Obviously, the first thing cannot be dismissed, because it’s not just me, it’s my wife and I, and our child, and a possible sister or brother for our firstborn. But the second option isn’t speculative, or meant to supplement positive factors already in place– it’s meant possibly to divert disaster and radically change someone’s course for the better, possibly with exponentially positive, self-perpetuating offshoots that would be a boon to a wide circle of people. And the third option would be a prayer of thanksgiving and also somewhat of desperation from one who cannot take anything for granted, who knows full well that any good fortune that falls into my hands, might, in a forgetful moment, drop.
The solution is in the Rosary: the Joyful Mysteries, the Sorrowful Mysteries, the Glorious Mysteries. Sunrise is a joyful mystery, the excessive heat of the Summer midday Sun in these days of global warming is a sorrowful mystery, and a cool, beautiful sunset can be a glorious mystery, especially when the full Sturgeon Moon rises during the Perseids meteor shower. One life, with many aspects, one year of prayer, one Rosary, of many aspects.
My wife and I hope to experience a new joyful mystery, so I will pray for that during those five decades. For my friend undergoing severe trials, I will pray the Sorrowful Mysteries, and to celebrate my personal good fortune and emphasize my need to work hard toward a positive judgment upon my efforts, I will pray the Glorious Mysteries.
Maybe next year, the choice will be easier!

Christ-like

Hypersensitivity leads to problems for the especially delicate youth in our schools, even Catholic schools. I blew my top when my younger brother brought home a letter from his Catholic school that requested parental help in the project to shape the kids into “Christ-like” kids. The kids would be graded. I brandished this form in the face of our long-suffering mother and demanded she protest! She didn’t. I defended my brother against this insane doomsday weapon our school was about to launch at him and his little band of hellions. (They were hellions. They did things I won’t publish 30 years later. Worse things than my little band of delinquents did, which involved potatoes, cars, fast little legs, hiding places, a backyard chicken coop, and the darkness of night. Chuckle!)
“Christ-like” has always mystified me, the same way I’m puzzled as to exactly how I can be harsh on myself, but easy on others; how I should pray all the time, but not jabber “like the pagans do.”
§ §
◆ **Task instructions**
Using the passage on the Rosary and being "Christ-like", answer these questions.
1. Which mysteries will the writer pray for the friend undergoing severe trials?
2. Which full moon is mentioned as rising during the Perseids meteor shower?
3. Who brought home the letter from the Catholic school?

◆ **Recorded data**
§ §
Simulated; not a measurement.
{"formula": "BaPdSn3", "space_group": "I4mm", "property": "Mössbauer parameters", "of": {"nucleus": "119Sn"}, "method": {"name": "r²SCAN", "program": "dft", "known_error": "In our tests its isomer shifts missed 27 measured ones by 0.12 mm/s on average, and its splittings were typically a quarter off, and too large for tin(II)."}, "notes": ["The parameters are for atoms at rest. The splitting has the sign of eQVzz, for the excited nucleus's tabulated quadrupole moment Q of −132 mb (Stone, IAEA, INDC(NDS)-0833, 2021). A site's number counts its element's sites in the structure's order.", "The isomer shift is against CaSnO₃ or SnO₂, from the density at the nucleus by a straight line that is fitted to measured shifts. How well it ranks similar crystals hasn't been tested.", "Spin–orbit coupling is left out, which can move the gradients at and beside Sn. In our tests it moved some heavy elements' by next to nothing, and Bi's in Bi₂Se₃ by over half."], "structure": {"cell": {"a": 4.934, "c": 11.221}, "sites": [["Ba", "2a", 0, 0, 0], ["Pd", "2a", 0, 0, 0.3501], ["Sn", "2a", 0, 0, 0.5879], ["Sn", "4b", 0, 0.5, 0.2503]], "relaxed_in": "r²SCAN", "starting_structure": "a calculated one from the Materials Project"}, "values": {"sites": {"Sn1": {"isomer_shift_mm_per_s": 2.17, "quadrupole_splitting_mm_per_s": 0.66, "Vzz_1e21_V_per_m2": -7.93, "asymmetry": 0, "Vzz_axis": "along c (towards a neighbouring Pd)"}, "Sn2": {"isomer_shift_mm_per_s": 2.26, "quadrupole_splitting_mm_per_s": -1.39, "Vzz_1e21_V_per_m2": 16.6, "asymmetry": 0.25, "Vzz_axis": "at right angles to c"}}, "mean_isomer_shift_mm_per_s": 2.23}, "ground_state": {"method": "r²SCAN", "program": "dft", "energy_above_hull_meV_per_atom": 0, "magnetic_order": "none"}, "notes_on_the_results": {"notes": ["By Löwdin's projections, Sn1's valence shell holds 1.42 s and 2.65 p electrons, of which the p orbital along the axis of Vzz holds 0.94 electrons, and the two across it 0.85 each on average; Sn2's valence shell holds 1.48 s and 2.57 p electrons, of which the p orbital along the axis of Vzz holds 0.72 electrons, and the two across it 0.92 each on average. These counts move charge from anions to cations, so they compare only between sites with like neighbours, and to about 0.03 electron. They can explain a change of tens of percent in a gradient, but no smaller one. In a few test crystals an s electron was worth about +3.6 mm/s of shift, and a p electron −0.4."]}, "run_times": {"this_property": ["r²SCAN single point with electric field gradients (5 atoms, 3,200 k-points): 14 s on 16 vCPUs (AMD EPYC).", "r²SCAN single point with electric field gradients (5 atoms, 1,600 k-points): 18 s on 4 vCPUs (AMD EPYC).", "r²SCAN single point (5 atoms, 600 k-points): 15 s on 4 vCPUs (AMD EPYC).", "Together these used 5.9 vCPU-minutes."]}}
§ §
◆ **Solution to the exercise**
1. The Sorrowful Mysteries.
2. The Sturgeon Moon.
3. The writer's younger brother.